One night at dinner, Andreas and Monty shared a joke in English: “The problem with Greece is that it has too many politicians and not enough economists,” they joked. Georgios demanded to know what they were laughing about, but was told it was untranslatable. Eventually though, Georgios had his way and Andreas and Margaret moved back to Greece in late 1962, just as Monty and Toni returned to Washington.

After 1981

Monty and Andreas met again for the first time in 1981, after Papandreou was elected prime minister of Greece and Stearns was appointed ambassador in Athens.

“I stepped into the labyrinthine corridors [of the Parliament] and I was escorted by a solitary guard up to the prime minister’s office suite… My first thought was that Andreas was going to launch into a litany of grievances against the United States… [On the contrary] Andreas made his way towards me, with an outstretched hand and a wry smile on his face… We had known each other for a long time [he said] putting an arm over my shoulder, and he was confident that relations between our two countries would stay on an even keel,” Stearns recounts in the book. Once the journalists left, the two friends sat in a pair of leather chairs in front of the prime minister’s desk. “Tell me, Monty. Twenty years ago in your wildest dreams, would you ever have thought that I would be sitting in this chair and you in that one?” Papandreou asked his friend.

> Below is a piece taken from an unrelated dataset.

At the ML-r2SCAN with HSE06's shift level, amorphous lutetium tantalum oxide (Lu0.63Ta0.37O1.87) (remark: a learned potential made the glass; this method failed a lab check) shows a predicted Tauc optical gap of 5.0 eV.
At the ML-r2SCAN+rVV10 level, tetragonal Na4CaGe2PbBr12 in P4212, #90 shows a CBM effective mass of 0.8 m₀.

Stearns, who would spend another stint in Athens after the end of the 1967-74 dictatorship, tactfully managed the delicate balance of Greek-American relations at the time. “I reiterated my belief that Papandreou neither intended nor could afford to leave NATO or the EU, but needed to assert that if Greece were to remain in the Western camp, it would do so of its own choosing, in its own way,” he writes of what he communicated to Washington.

Two US secretaries of state, Alexander Haig and George Shultz, were surprised by Papandreou. When the former visited Athens, in fact, the prime minister instructed his team to close their briefing books, “because Secretary Haig knows the issues better than anyone else in this meeting.” The latter (who died recently at the age of 100) had been prepared to chide Papandreou before a NATO summit in Brussels, but was instead treated to an analysis of the historical rivalry between two American football teams in California.

Stearns writes that Papandreou implemented a policy that was disastrous to the Greek economy but greatly improved the quality of life for Greeks. The pair met for the last time in 1992 at Papandreou’s home in the northern Athens suburb of Ekali, where the Greek politician mentioned his conservative rival, Konstantinos Mitsotakis: “Monty, Mitsotakis is completely without values. He has no ideology.” He also apologized that his wife at the time, Dimitra Liani, would not be joining them as she was otherwise engaged. “I sensed that Andreas preferred not to introduce his third wife to friends who had known his second,” admits the American diplomat who, after 30 years, may have understood his Greek friend better than many others.